|
Cass McCombs - getting curiouser in enigmatic ‘sins’
If we are to echo Christopher Sherwood’s ‘I’m Camera’ observation of 70-odd years ago, then it’s got to be telescope/satellite dish/phat-wire… But, most art forms appear to be happy to take digi-snaps and that’s more so case in the most popular forms of entertainment. Films and music are full of no-hopers, talent-free wannabe celebs…
It’s been apparent that budding stars do not aspire to anything higher but to entertain the troops seeking the shallowest showbiz thrills, goss and glitz. Sex’s been selling music for far too long with babes of limited singing ability - be it Madonna, Kylie, J-Lo, Britney - trading on their looks rather than quality of music. OK, perhaps Madonna was interesting before turning 30, Kylie attempted ‘art’ on ‘Impossible Princess’ disc that sank like a Titanic…

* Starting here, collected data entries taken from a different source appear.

O 3.865 -4.836 -1.266
O 1.369 -0.404 -1.312
O 6.488 -0.184 -1.285
Rh 5.462 -8.907 -0.946
O 7.211 -7.894 -0.806
O 12.512 -7.96 -0.719
O 9.862 -7.238 -0.703
O 4.543 -7.146 -0.713
O 1.962 -2.941 -0.662
O 7.209 -2.886 -0.703
O 4.581 -2.172 -0.718
O 9.863 -2.208 -0.745
Zr 10.722 -8.964 -0.033
Zr 8.075 -6.25 -0.005
Zr 5.426 -3.89 -0.004

A periodic cell (O64RhZr31, charge -2, atomic moments summing to 1 μB), relaxed in r2SCAN:
96
Lattice="10.5722 0 0 5.2861 -10.1442 0 5.2861 0 -10.1948" pbc="T T T"
Rh 10.895 -8.768 -9.944
O 14.625 -9.958 -8.958
O 19.895 -9.891 -8.979
O 11.976 -0.195 -8.957
O 11.969 -5.291 -8.9
O 17.263 -5.271 -8.91
O 14.62 -4.873 -8.912
O 9.33 -4.843 -8.92
O 6.692 -0.156 -8.946
O 16.548 -7.964 -8.367
O 13.886 -7.259 -8.371
O 5.984 -2.87 -8.372
O 11.28 -2.892 -8.383
O 8.616 -2.168 -8.355
O 13.917 -2.161 -8.361
O 8.608 -7.203 -8.307
O 11.226 -8.015 -7.811
Zr 18.353 -8.964 -7.71
Zr 15.689 -6.252 -7.659
Zr 7.749 -3.881 -7.662
Zr 13.051 -3.886 -7.653
Zr 10.401 -1.18 -7.693
Zr 5.117 -1.117 -7.73
Zr 13.042 -8.964 -7.638
Zr 10.376 -6.229 -7.59
O 14.462 -9.962 -6.412
O 9.172 -9.935 -6.41
O 6.485 -5.259 -6.366
O 9.134 -4.876 -6.359
O 14.428 -4.877 -6.365
O 6.538 -0.245 -6.381
O 11.816 -0.196 -6.431
O 11.798 -5.255 -6.34
O 9.885 -2.189 -5.851
O 7.246 -7.965 -5.837
O 15.168 -7.25 -5.835
O 7.234 -2.907 -5.809
O 12.513 -2.881 -5.826
O 4.59 -2.181 -5.844
O 9.876 -7.184 -5.669
O 12.62 -8.037 -5.636
Zr 16.035 -8.974 -5.157
Zr 10.766 -8.937 -5.156
Zr 8.069 -6.266 -5.071
Zr 13.4 -6.256 -5.066
Zr 5.443 -3.877 -5.095
Zr 10.735 -3.874 -5.072
Zr 8.106 -1.19 -5.124
Zr 13.402 -1.173 -5.143
O 9.353 -9.95 -3.867
O 14.647 -9.947 -3.884
O 11.985 -0.176 -3.907
O 12.01 -5.259 -3.808
O 6.722 -5.246 -3.804
O 9.363 -4.889 -3.81
O 14.66 -4.902 -3.808
O 6.705 -0.209 -3.84
O 5.987 -7.961 -3.327
O 5.99 -2.874 -3.274
O 11.282 -2.889 -3.257
O 3.35 -2.196 -3.306
O 8.654 -2.224 -3.336
O 11.246 -7.984 -3.243
O 8.599 -7.248 -3.216
O 13.92 -7.245 -3.22
Zr 7.721 -8.998 -2.558
Zr 13.057 -8.982 -2.577
Zr 10.398 -6.277 -2.555
Zr 7.775 -3.876 -2.556
Zr 5.119 -1.161 -2.587
Zr 5.134 -6.314 -2.491
Zr 13.055 -3.887 -2.538
Zr 10.413 -1.141 -2.532
O 14.308 -10.114 -1.421
O 1.389 -0.386 -1.412
O 9.181 -9.923 -1.301
O 11.788 -5.287 -1.276
O 6.504 -5.239 -1.261
O 3.863 -4.889 -1.272
O 9.137 -4.886 -1.271
O 6.461 -0.188 -1.293
O 7.227 -7.943 -0.767
O 4.562 -2.191 -0.751
O 12.516 -7.983 -0.708
O 4.585 -7.222 -0.67
O 9.868 -7.239 -0.697
O 1.969 -2.954 -0.675
O 7.214 -2.873 -0.733
O 9.877 -2.219 -0.724
Zr 2.787 -1.159 -0.054
Zr 10.726 -8.961 -0.034
Zr 8.065 -6.267 -0.021
Zr 13.406 -6.285 -0.003
Zr 5.433 -3.885 -0.016
Zr 10.742 -3.906 -0.011
Zr 8.103 -1.157 -0.04

A periodic cell (O64RhZr31, atomic moments summing to 1 μB), relaxed in r2SCAN:
96
Lattice="10.5722 0 0 5.2861 -10.1442 0 5.2861 0 -10.1948" pbc="T T T"
Zr 18.669 -6.312 -10.164
Zr 13.383 -6.225 -10.183
Rh 10.956 -8.879 -10.011
O 19.996 -9.906 -9.017
O 14.655 -9.956 -8.925
O 12.003 -5.251 -8.897
O 17.297 -5.258 -8.914
O 9.36 -4.859 -8.899
O 14.648 -4.867 -8.905
O 12.017 -0.168 -8.919
O 6.722 -0.124 -8.927
O 16.581 -7.937 -8.381
O 13.934 -7.25 -8.366
O 6.013 -2.853 -8.395
O 11.296 -2.865 -8.396
O 8.629 -2.164 -8.377
O 11.27 -7.941 -8.305
O 8.641 -7.224 -8.333
O 13.929 -2.151 -8.348
Zr 18.367 -8.949 -7.674
Zr 5.123 -1.151 -7.691
Zr 10.431 -1.178 -7.66
Zr 13.1 -8.943 -7.623
Zr 10.4 -6.2 -7.613
Zr 15.708 -6.248 -7.641
Zr 7.763 -3.877 -7.646
Zr 13.059 -3.866 -7.631
O 9.159 -9.95 -6.403
O 14.452 -9.956 -6.385
O 6.497 -5.251 -6.361
O 9.135 -4.881 -6.354
O 14.427 -4.884 -6.353
O 6.521 -0.187 -6.389
O 11.807 -0.188 -6.37
O 11.786 -5.234 -6.346
O 9.869 -2.193 -5.859
O 7.232 -7.958 -5.838
O 12.512 -7.945 -5.826
O 9.867 -7.252 -5.804
O 15.15 -7.272 -5.829
O 7.216 -2.885 -5.827
O 12.503 -2.871 -5.82
O 4.58 -2.18 -5.834
Zr 10.735 -8.966 -5.114
Zr 16.032 -8.969 -5.109
Zr 8.085 -6.267 -5.088
Zr 13.389 -6.254 -5.077
Zr 5.44 -3.874 -5.092
Zr 10.73 -3.863 -5.063
Zr 8.098 -1.188 -5.117
Zr 13.386 -1.177 -5.109
O 14.643 -9.96 -3.862
O 9.347 -9.955 -3.835
O 6.714 -5.263 -3.81
O 12.013 -5.261 -3.809
O 9.363 -4.91 -3.815
O 14.659 -4.903 -3.798
O 6.705 -0.206 -3.834
O 11.999 -0.209 -3.792
O 6.003 -7.951 -3.309
O 11.264 -7.958 -3.293
O 5.997 -2.884 -3.274
O 11.283 -2.896 -3.252
O 3.353 -2.213 -3.296
O 8.657 -2.234 -3.34
O 8.618 -7.266 -3.249
O 13.939 -7.272 -3.249
Zr 13.039 -8.98 -2.565
Zr 10.414 -6.267 -2.552
Zr 7.773 -3.889 -2.559
Zr 5.105 -1.189 -2.565
Zr 7.734 -8.961 -2.537
Zr 5.154 -6.291 -2.534
Zr 13.061 -3.906 -2.541
Zr 10.373 -1.166 -2.525
O 8.954 -0.004 -1.414
O 9.087 -9.992 -1.28
O 6.507 -5.269 -1.258
O 11.788 -5.269 -1.263
O 9.146 -4.888 -1.268
O 6.406 -0.175 -1.267
O 3.865 -4.986 -1.244
O 1.106 -0.089 -1.23
O 12.506 -7.964 -0.73
O 7.238 -7.946 -0.681
O 4.651 -7.422 -0.662
O 9.846 -7.267 -0.732
O 1.93 -2.868 -0.749
O 7.207 -2.884 -0.749
O 4.547 -2.229 -0.746
O 9.851 -2.23 -0.728
Zr 10.715 -8.954 -0.004
Zr 5.451 -3.894 -0.007
Zr 10.738 -3.893 -0.013
Zr 2.795 -1.193 -0.004
Zr 8.075 -1.184 -0.015

A periodic cell (O64RhZr31, charge +2, atomic moments summing to 2.8 μB), relaxed in r2SCAN:
96
Lattice="10.5722 0 0 5.2861 -10.1442 0 5.2861 0 -10.1948" pbc="T T T"
Zr 16.009 -8.96 -10.186
Zr 13.418 -6.2 -10.167
Zr 8.128 -1.249 -10.17
Zr 18.587 -6.275 -10.131
Rh 10.998 -8.91 -9.997
O 20.095 -9.909 -9.091
O 14.705 -9.976 -8.906
O 11.99 -5.269 -8.883
O 17.281 -5.245 -8.899
O 9.343 -4.858 -8.902
O 14.638 -4.872 -8.906
O 6.782 -0.1 -8.922
O 12.072 -0.144 -8.9
O 11.268 -7.938 -8.375
O 16.586 -7.907 -8.394
O 13.919 -7.257 -8.364
O 8.671 -7.243 -8.353
O 11.309 -2.863 -8.433
O 6.031 -2.841 -8.411
O 8.651 -2.168 -8.363
O 13.943 -2.138 -8.363
Zr 5.139 -1.181 -7.674
Zr 13.165 -8.957 -7.579
Zr 18.338 -8.915 -7.632
Zr 10.381 -6.151 -7.588
Zr 15.698 -6.243 -7.614
Zr 7.762 -3.867 -7.631
Zr 13.055 -3.85 -7.627
Zr 10.467 -1.194 -7.636
O 14.469 -9.964 -6.365
O 9.165 -9.943 -6.44
O 6.494 -5.245 -6.358
O 9.137 -4.878 -6.355
O 14.418 -4.881 -6.354
O 6.529 -0.178 -6.4
O 11.78 -5.222 -6.334
O 11.802 -0.172 -6.344
O 9.863 -2.199 -5.854
O 7.212 -7.947 -5.828
O 12.497 -7.939 -5.844
O 9.857 -7.263 -5.831
O 15.139 -7.276 -5.82
O 7.203 -2.879 -5.834
O 12.489 -2.849 -5.844
O 4.575 -2.171 -5.85
Zr 10.732 -8.968 -5.114
Zr 16.022 -8.966 -5.076
Zr 8.088 -6.265 -5.089
Zr 13.369 -6.25 -5.079
Zr 5.431 -3.862 -5.099
Zr 8.092 -1.194 -5.112
Zr 13.378 -1.172 -5.111
Zr 10.73 -3.853 -5.044
O 14.63 -9.969 -3.857
O 9.332 -9.952 -3.84
O 6.693 -5.276 -3.816
O 12.01 -5.266 -3.793
O 9.353 -4.925 -3.817
O 14.641 -4.888 -3.813
O 6.688 -0.221 -3.835
O 11.992 -0.218 -3.762
O 8.66 -2.261 -3.353
O 6.008 -7.962 -3.257
O 11.263 -7.958 -3.305
O 8.61 -7.278 -3.254
O 13.953 -7.287 -3.257
O 5.996 -2.902 -3.272
O 3.353 -2.226 -3.32
O 11.286 -2.903 -3.243
Zr 7.759 -8.976 -2.553
Zr 13.025 -8.994 -2.571
Zr 5.142 -6.253 -2.622
Zr 10.413 -6.274 -2.551
Zr 7.771 -3.903 -2.57
Zr 5.096 -1.204 -2.571
Zr 13.057 -3.904 -2.536
Zr 10.337 -1.181 -2.531
O 8.907 -0.041 -1.429
O 9.051 -10.028 -1.269
O 9.149 -4.886 -1.268
O 6.372 -0.189 -1.251
O 6.502 -5.373 -1.243
O 11.775 -5.271 -1.248
O 3.87 -5.079 -1.244
O 1.021 -0.054 -1.196
O 1.924 -2.872 -0.75
O 7.205 -2.931 -0.759
O 4.538 -2.283 -0.768
O 12.533 -7.956 -0.738
O 9.827 -7.29 -0.741
O 9.846 -2.226 -0.73
O 7.268 -8.028 -0.588
O 4.666 -7.613 -0.624
Zr 5.455 -3.931 -0.015
Zr 10.726 -3.886 -0.02
Zr 8.046 -1.218 -0.036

As always, one human’s sex appeal is another’s pornography but one thing is for sure: there is no quality testing. And how can it be when people have no education, no pointers to cultivate taste, to learn to channel their Attention Deficit’d Disorder into several minutes of concentrating? If you can afford more than that, about 50 minutes, then Cass McCombs’s second album ‘PREfection’ deserves a good listen to.
Following closely on the laser-trail of the debut, ‘A’ (early 2004), Mac continues to offer songs that are darkly beautiful, enigmatic and captivating. ‘PREfection’ is a continuation of ‘A’ without copying its template but taking it deeper, wider, curiouser… With a vox that recalls some veteran American singers such as Roy Orbison.
McCombs world is that of an off-beat, peculiar imagery, intelligent observations, weird and mysterious. Often minimally accompanied, these are the stories that memories are made of but it takes time to peel all, alike in a tryst, its layers off. From the magnificent opener ‘Equinox’, it is a journey into the unknown, that is flanked by ballads, on one side, and upbeat tracks on the other.
‘Equinox’ is joined in by ‘She’s Still Suffering’, ‘Cuckoo’ and ‘City of Brotherly Love’ to chime with romanticism that burns slowly and balanced by more accessible and hit-potential of ‘Tourist Woman’, the euphoric ‘Bury Mary’ and surreal ‘Subtraction’, McCombs is not an emotionalist but can see clearly and realistically: “Dearly departed/We all will return to the soil,” he intones sombrely on ‘Sacred Hearts’.
Cass Macomb’s ‘PREfection’ is a meritorious album by a distinctive voice in the current American songwriting. More power to the man!